"Colonel Crawford. Do you not recollect the friendship that always existed between us, and that we were always glad to see each other?

"Sachem. Yes, I remember all this; and that we have often drunk together, and that you have been kind to me.

"Col. C. Then I hope the same friendship still continues.

"Sachem. It would, of course, were you where you ought to be, and not here.

"Col. C. And why not here? I hope you would not desert a friend in time of need; now is the time for you to exert yourself in my behalf, as I should do for you were you in my place.

"Sachem. Colonel Crawford, you have placed yourself in a situation which puts it out of my power, and that of others of your friends, to do any thing for you.

"Col. C. How so, Captain Wingemund?

"Sachem. By joining yourself to that execrable man, Williamson, and his party. The man who, but the other day, murdered such a number of the Moravian Indians, knowing them to be friends; knowing that he ran no risk in murdering a people who would not fight, and whose only business was praying.
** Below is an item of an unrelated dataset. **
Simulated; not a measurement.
{"formula": "SrAg2ZnIn", "space_group": "Imm2", "property": "relaxed structure and formation energy", "method": {"name": "r²SCAN", "program": "dft", "known_error": "On alloys and other crystals with few anions or none in our tests, it missed measured formation enthalpies by 0.05 eV per atom and volumes by 1.5% on average. Its competing phases and elements may have used any of our builds. Put on one zero, their energies agreed within 0.13 meV per atom in nine of ten, but about one magnetic run in fifty ended in another state."}, "notes": ["A learned potential took the relaxation's first steps, and DFT finished it. No distortion of lower symmetry was looked for, except any that an order of spins or orbitals brings, so the crystal may be unstable against one.", "The hull is built from a list of measured and predicted phases of these elements, in the same method. Most of those were relaxed by a learned potential and then loosely by DFT, which in a few left the potential's cell as it was.", "In our tests the cohesive energies of 22 transition metals missed by 0.4 eV per atom on average, and a compound carries its elements' errors in proportion.", "The states at the Fermi level are averaged over about 0.1 eV.", "A label such as Ag1 counts that element's sites, in the structure's order.", "The formation energy is relative to fcc Sr (ferromagnetic in r²SCAN, unlike the real metal; the moments lower that metal by about 8 meV per Sr atom), fcc Ag, hcp Zn and tetragonal In.", "Our list of phases has no other structure of this formula, so none was compared."], "structure": {"cell": {"a": 4.546, "b": 4.482, "c": 11.487}, "sites": [["Sr", "2a", 0, 0, 0], ["Ag", "2a", 0, 0, 0.3928], ["Ag", "2b", 0, 0.5, 0.7421], ["Zn", "2a", 0, 0, 0.6165], ["In", "2b", 0, 0.5, 0.2474]], "relaxed_in": "r²SCAN", "before_relaxation": {"source": "a calculated one from the Alexandria database", "space_group": "Imm2", "cell": {"a": 4.408, "b": 4.475, "c": 12.172}, "sites": [["Sr", "2a", 0, 0, 0], ["Ag", "2a", 0, 0, 0.3943], ["Ag", "2b", 0, 0.5, 0.7366], ["Zn", "2a", 0, 0, 0.608], ["In", "2b", 0, 0.5, 0.2489]]}}, "values": {"formation_energy_eV_per_atom": -0.274, "energy_above_hull_meV_per_atom": 50, "cohesive_energy_eV_per_atom": 2.55, "band_gap_eV": 0.0, "states_at_fermi_level_per_eV_per_atom": 0.4, "unenhanced_sommerfeld_coefficient_mJ_per_K2_per_mol_of_atoms": 0.95, "density_g_per_cm3": 6.86, "volume_Å3_per_atom": 23.4, "magnetic_order": "none", "dimensions_of_bonding": 3, "is_polar": true, "nearest_neighbours_Å": {"Ag–Zn": 2.57, "Zn–In": 2.73, "Sr–Ag": 3.42}, "neighbours": {"Sr": "8 Ag (4 at 3.42, 2 at 3.59 and 2 at 3.71 Å), 4 Zn at 3.46 Å and 4 In (2 at 3.62 and 2 at 3.69 Å)", "Ag1": "1 Zn at 2.57 Å, 2 In at 2.80 Å, 2 Ag at 2.86 Å and 4 Sr at 3.42 Å", "Ag2": "2 Zn at 2.66 Å, 2 Ag at 2.86 Å, 4 In at 3.19 Å and 4 Sr (2 at 3.59 and 2 at 3.71 Å) [distorted cuboctahedron]", "Zn": "3 Ag (1 at 2.57 and 2 at 2.66 Å), 2 In at 2.73 Å and 4 Sr at 3.46 Å", "In": "2 Zn at 2.73 Å, 6 Ag (2 at 2.80 and 4 at 3.19 Å) and 4 Sr (2 at 3.62 and 2 at 3.69 Å) [distorted cuboctahedron]"}, "lowest_mixture_of_other_formulas": [{"formula": "SrAg5", "space_group": "P6/mmm", "share_of_atoms": 0.425, "formation_energy_eV_per_atom": -0.181, "structure_is_from": "the Materials Project"}, {"formula": "SrIn2", "space_group": "P6_3/mmc", "share_of_atoms": 0.3, "formation_energy_eV_per_atom": -0.621, "structure_is_from": "the Materials Project"}, {"formula": "Sr4Zn51", "space_group": "R-3", "share_of_atoms": 0.191, "formation_energy_eV_per_atom": -0.219, "structure_is_from": "the Materials Project"}, {"formula": "Sr2Ag6Zn3", "space_group": "R-3c", "share_of_atoms": 0.084, "formation_energy_eV_per_atom": -0.226, "structure_is_by_analogy": true}], "energy_above_that_mixture_meV_per_atom": 50}, "notes_on_the_results": {"notes": ["No lower state came from starting with parallel spins."]}, "run_times": {"relaxation_and_ground_state": ["The learned potential PET-MAD, first guess at the structure, which DFT may not use (5 atoms): 12 s on 4 vCPUs (AMD EPYC).", "r²SCAN single point, 5 runs (5 atoms): from 8 s (72 k-points, spin-polarised) to 25 s (864 k-points) on 4 vCPUs (AMD EPYC), summing to 72 s.", "r²SCAN relaxation (5 atoms, 432 k-points, 6 steps): 27 s on 4 vCPUs (AMD EPYC).", "r²SCAN relaxation (5 atoms, 864 k-points, 9 steps): 28 s on 16 vCPUs (AMD EPYC).", "r²SCAN single point with band energies (5 atoms, 432 k-points, bands at 306 k-points): 43 s on 4 vCPUs (AMD EPYC).", "Together these used 18 vCPU-minutes."]}}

"Col. C. But, I assure you, Wingemund, that had I been with him at the time, this would not have happened. Not I alone, but all your friends, and all good men, reprobate acts of this kind.

"Sachem. That may be, yet these friends, these good men, did not prevent him from going out again to kill the remainder of those inoffensive yet foolish Moravian Indians. I say foolish, because they believed the whites in preference to us. We had often told them that they would one day be so treated by those people who called themselves their friends. We told them there was no faith to be placed in what the white men said; that their fair promises were only intended to allure, that they might the more easily kill us, as they have done many Indians before they killed those Moravians.